For me, when I'm thinking about investments for income, I'm looking for names that can pay a dividend yield that approximately matches what some of the leading term deposits are offering at the time.
With some popular term deposits now offering yields of around 4%, I think that's the sort of cash returns we need to be aiming for to qualify as a good ASX dividend share.
Fund manager GQG could tick the boxes I'm looking for.
It provides different investment strategies for investors to put money towards, including global shares, US shares, emerging market shares, dividend shares, and more.
ASX dividend share credentials
The board of GQG Partners has committed to a dividend payout ratio of 90% of distributable earnings.

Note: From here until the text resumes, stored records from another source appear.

Relaxed structures: Fm-3m BaF2(110) on R-3m AgScO2(01-12)

3 cells of BaF2(110) on 4 of AgScO2(01-12), with [001] along [2-1-10]; the film is strained by +4.0% and −1.0% in the plane and −1.3% along its normal. The learned potential PET-MAD placed the film on the substrate, for up to three pairs of terminations. DFT then relaxed up to 6 Å on each side of the interface, with the rest of the substrate held and the rest of the film rigid, and the same atoms of each slab alone.

The interface (28 Ag, 27 Ba, 54 F, 56 O and 28 Sc atoms), relaxed in r2SCAN+rVV10:
193
Lattice="6.3988 0 0 0 12.9208 0 0 0 50.4" pbc="T T F"
O 3.198 3.623 7.194
O 6.398 3.623 7.194
O 3.198 10.083 7.194
O 6.398 10.083 7.194
Ag 3.199 1.649 7.774
Ag 6.398 1.649 7.774
Sc 1.601 4.682 7.784
Sc 4.8 4.682 7.784
Ag 3.199 8.11 7.774
Ag 6.398 8.11 7.774
Sc 1.601 11.142 7.784
Sc 4.8 11.142 7.784
O 0 6.079 8.219
O 3.2 6.079 8.219
O 0 12.54 8.219
O 3.2 12.54 8.219
O 1.6 4.469 9.797
O 4.8 4.469 9.797
O 1.6 10.929 9.797
O 4.8 10.929 9.797
Sc 0 5.757 10.303
Sc 3.199 5.757 10.303
Sc 0 12.217 10.303
Sc 3.199 12.217 10.303
Ag 1.601 2.486 10.379
Ag 4.8 2.486 10.379
Ag 1.601 8.946 10.379
Ag 4.8 8.946 10.379
O 1.601 0.5 10.914
O 4.8 0.5 10.914
O 1.601 6.96 10.914
O 4.8 6.96 10.914
O 0 5.272 12.374
O 3.199 5.272 12.374
O 0 11.732 12.374
O 3.199 11.732 12.374
Sc 1.6 0.061 12.964
Sc 4.799 0.061 12.964
Ag 0 3.292 12.964
Ag 3.199 3.292 12.964
Sc 1.6 6.522 12.964
Sc 4.799 6.522 12.964
Ag 0 9.752 12.964
Ag 3.199 9.752 12.964
O 0 1.311 13.555
O 3.199 1.311 13.555
O 0 7.772 13.555
O 3.199 7.772 13.555
O 1.6 6.064 15.029
O 4.799 6.064 15.029
O 1.6 12.525 15.029
O 4.799 12.525 15.029
Sc 0 0.854 15.62
Sc 3.199 0.854 15.62
Ag 1.6 4.084 15.62
Ag 4.799 4.084 15.62
Sc 0 7.314 15.62
Sc 3.199 7.314 15.62
Ag 1.6 10.544 15.62
Ag 4.799 10.544 15.62
O 1.6 2.103 16.21
O 4.799 2.103 16.21
O 1.6 8.564 16.21
O 4.799 8.564 16.21
O 0 0.396 17.684
O 3.199 0.396 17.684
O 0 6.856 17.684
O 3.199 6.856 17.684
Sc 1.6 1.646 18.275
Sc 4.799 1.646 18.275
Ag 0 4.876 18.275
Ag 3.199 4.876 18.275
Sc 1.6 8.106 18.275
Sc 4.799 8.106 18.275
Ag 0 11.336 18.275
Ag 3.199 11.336 18.275
O 0 2.896 18.865
O 3.199 2.896 18.865
O 0 9.356 18.865
O 3.199 9.356 18.865
O 1.614 1.188 20.345
O 4.797 1.186 20.346
O 1.594 7.648 20.312
O 4.792 7.643 20.312
Ag 1.521 5.613 20.724
Ag 4.896 5.599 20.708
Sc 3.191 8.941 20.917
Sc 6.387 8.908 20.9
Ag 1.575 12.124 20.894
Ag 4.819 12.121 20.897
Sc 0.007 2.387 20.984
Sc 3.208 2.42 20.973
O 1.607 3.669 21.47
O 4.811 3.658 21.472
O 1.577 10.149 21.474
O 4.8 10.149 21.482
Ag 3.241 6.453 22.744
O 3.183 8.508 22.942
O 6.38 8.511 22.93
O 0.025 2.073 23.1
O 3.201 2.076 23.18
Ag 6.389 6.549 23.293
Ag 3.198 12.894 23.313
Sc 1.546 9.756 23.536
Ag 0.002 0.013 23.557
Sc 1.586 3.507 23.552
Sc 4.845 3.47 23.571
Sc 4.816 9.755 23.557
O 0.01 4.663 23.873
O 3.226 4.694 23.863
O 3.18 10.931 24.001
O 6.385 10.922 24.067
F 1.625 8.639 25.549
F 4.672 8.659 25.568
F 4.861 3.397 25.73
F 1.624 3.638 25.804
Ba 3.074 6.31 25.82
Ba 3.12 1.621 26.235
F 1.558 12.605 26.389
F 4.681 12.602 26.387
Ba 3.118 10.632 26.495
Ba 6.326 3.96 27.93
F 1.516 6.182 27.911
F 4.685 6.159 27.871
Ba 6.301 8.305 27.988
F 1.495 1.895 28.288
F 4.731 1.898 28.296
Ba 6.314 12.633 28.303
F 1.395 10.373 28.398
F 4.825 10.382 28.407
F 1.482 4.055 30.249
F 4.745 4.061 30.247
Ba 3.109 6.126 30.249
F 4.737 8.208 30.243
F 1.483 8.214 30.253
Ba 3.113 1.887 30.366
Ba 3.108 10.408 30.413
F 1.58 12.605 30.404
F 4.645 12.605 30.404
F 1.51 1.833 32.47
F 4.71 1.833 32.47
Ba 6.309 3.987 32.47
F 1.51 6.141 32.47
F 4.71 6.141 32.47
Ba 6.309 8.294 32.47
F 1.51 10.447 32.47
F 4.71 10.447 32.47
Ba 6.309 12.601 32.47
Ba 3.11 1.833 34.617
F 1.51 3.987 34.617
F 4.71 3.987 34.617
Ba 3.11 6.141 34.617
F 1.51 8.294 34.617
F 4.71 8.294 34.617
Ba 3.11 10.447 34.617
F 1.51 12.601 34.617
F 4.71 12.601 34.617
F 1.51 1.833 36.765
F 4.71 1.833 36.765
Ba 6.309 3.987 36.765
F 1.51 6.141 36.765
F 4.71 6.141 36.765
Ba 6.309 8.294 36.765
F 1.51 10.447 36.765
F 4.71 10.447 36.765
Ba 6.309 12.601 36.765
Ba 3.111 1.833 38.897
F 1.508 3.985 38.934
F 4.718 3.986 38.935
Ba 3.111 6.14 38.897
F 1.508 8.292 38.934
F 4.718 8.293 38.935
Ba 3.111 10.447 38.897
F 1.508 12.599 38.934
F 4.718 12.6 38.935
F 1.516 1.83 41.057
F 4.705 1.83 41.056
F 1.516 6.137 41.057
F 4.705 6.137 41.056
F 1.516 10.444 41.057
F 4.705 10.444 41.056
Ba 6.31 3.983 41.16
Ba 6.31 8.29 41.16
Ba 6.31 12.597 41.16
Ba 3.111 1.828 43.072
Ba 3.111 6.135 43.072
Ba 3.111 10.442 43.072
F 1.653 3.979 43.171
F 4.574 3.981 43.173
F 1.653 8.286 43.171
F 4.574 8.288 43.173
F 1.653 12.593 43.171
F 4.574 12.595 43.173

The strained slab of Fm-3m BaF2(110) alone (27 Ba and 54 F atoms), relaxed in r2SCAN+rVV10:
81
Lattice="6.3988 0 0 0 12.9208 0 0 0 30.24" pbc="T T F"
F 1.656 3.988 6.566
F 4.577 3.989 6.563
F 1.653 8.296 6.566
F 4.577 8.299 6.565
F 1.654 12.602 6.563
F 4.573 12.603 6.562
Ba 3.111 1.837 6.664
Ba 3.115 6.144 6.667
Ba 3.113 10.449 6.666
Ba 6.311 3.992 8.576
Ba 6.313 8.299 8.576
Ba 6.31 12.607 8.575
F 1.515 1.841 8.68
F 4.707 1.839 8.68
F 1.515 6.145 8.682
F 4.708 6.145 8.681
F 1.517 10.453 8.681
F 4.708 10.452 8.683
Ba 3.111 1.841 10.845
F 1.506 3.993 10.81
F 4.716 3.994 10.807
Ba 3.111 6.148 10.845
F 1.507 8.301 10.809
F 4.718 8.3 10.806
Ba 3.11 10.455 10.843
F 1.506 12.607 10.807
F 4.718 12.608 10.805
F 1.511 1.841 12.975
F 4.71 1.841 12.975
Ba 6.31 3.995 12.975
F 1.511 6.148 12.975
F 4.71 6.148 12.975
Ba 6.31 8.302 12.975
F 1.511 10.455 12.975
F 4.71 10.455 12.975
Ba 6.31 12.609 12.975
Ba 3.11 1.841 15.122
F 1.511 3.995 15.122
F 4.71 3.995 15.122
Ba 3.11 6.148 15.122
F 1.511 8.302 15.122
F 4.71 8.302 15.122
Ba 3.11 10.455 15.122
F 1.511 12.609 15.122
F 4.71 12.609 15.122
F 1.511 1.841 17.27
F 4.71 1.841 17.27
Ba 6.31 3.995 17.27
F 1.511 6.148 17.27
F 4.71 6.148 17.27
Ba 6.31 8.302 17.27
F 1.511 10.455 17.27
F 4.71 10.455 17.27
Ba 6.31 12.609 17.27
Ba 3.111 1.841 19.402
F 1.508 3.993 19.439
F 4.719 3.994 19.441
Ba 3.111 6.148 19.402
F 1.508 8.3 19.439
F 4.719 8.301 19.441
Ba 3.111 10.455 19.402
F 1.508 12.607 19.439
F 4.719 12.608 19.441
F 1.516 1.838 21.563
F 4.705 1.838 21.561
F 1.516 6.145 21.563
F 4.705 6.145 21.561
F 1.516 10.452 21.563
F 4.705 10.452 21.561
Ba 6.31 3.991 21.665
Ba 6.31 8.298 21.665
Ba 6.31 12.605 21.665
Ba 3.111 1.836 23.577
Ba 3.111 6.143 23.577
Ba 3.111 10.45 23.577
F 1.653 3.987 23.676
F 4.574 3.989 23.678
F 1.653 8.294 23.676
F 4.574 8.296 23.678
F 1.653 12.601 23.676
F 4.574 12.603 23.678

GQG just reported its FY22 result to investors, which showed that it generated 8 US cents of earnings per share (EPS).
For the 2022 calendar year, it declared dividends totalling 7.76 US cents per share. If we translate that to Australian dollars at the current exchange rate, it translates into 11.28 AU cents.
So, if it paid exactly the same dividend in 2023, that would translate into a forward dividend yield of 8.2%. The dividend is paid quarterly, so that could be a payment of more than 2% every three months.
However, GQG has only paid one year of dividends, so we don't have much of a dividend history to refer to yet.
Why I think growth is coming for GQG shares
In its FY22 result, the company reported that the average funds under management (FUM) over the year was US$88.8 billion.
Net revenue improved 9.8% to US$436.8 million, while net operating income (essentially operating profit) grew by 2.7% to US$237.9 million.
One of the most promising things about 2022, despite all of its volatility and uncertainty, was that the business experienced net inflows of US$8 billion for the full year. That means people and institutions allocated an extra US$8 billion to the fund manager.
I think the fact that each of the main investment strategies have outperformed their respective benchmark materially over the past five years (and since inception) is a very helpful indicator of how well the fund manager can do, and help attract more funds.
To grow FUM, all the ASX dividend share needs to do is produce solid investment returns and this will help ensure the net flows are inflows, not outflows.
Since the beginning of 2023, its FUM has remained broadly stable at US$92 billion as at 31 January 2023. That's higher than the 2022 average FUM. I think average FUM will be higher this year, which should help grow distributable earnings in 2023.
I think another dividend yield of more than 8% can happen in 2023. Indeed, Commsec numbers suggest the 2025 dividend yield could be 11%.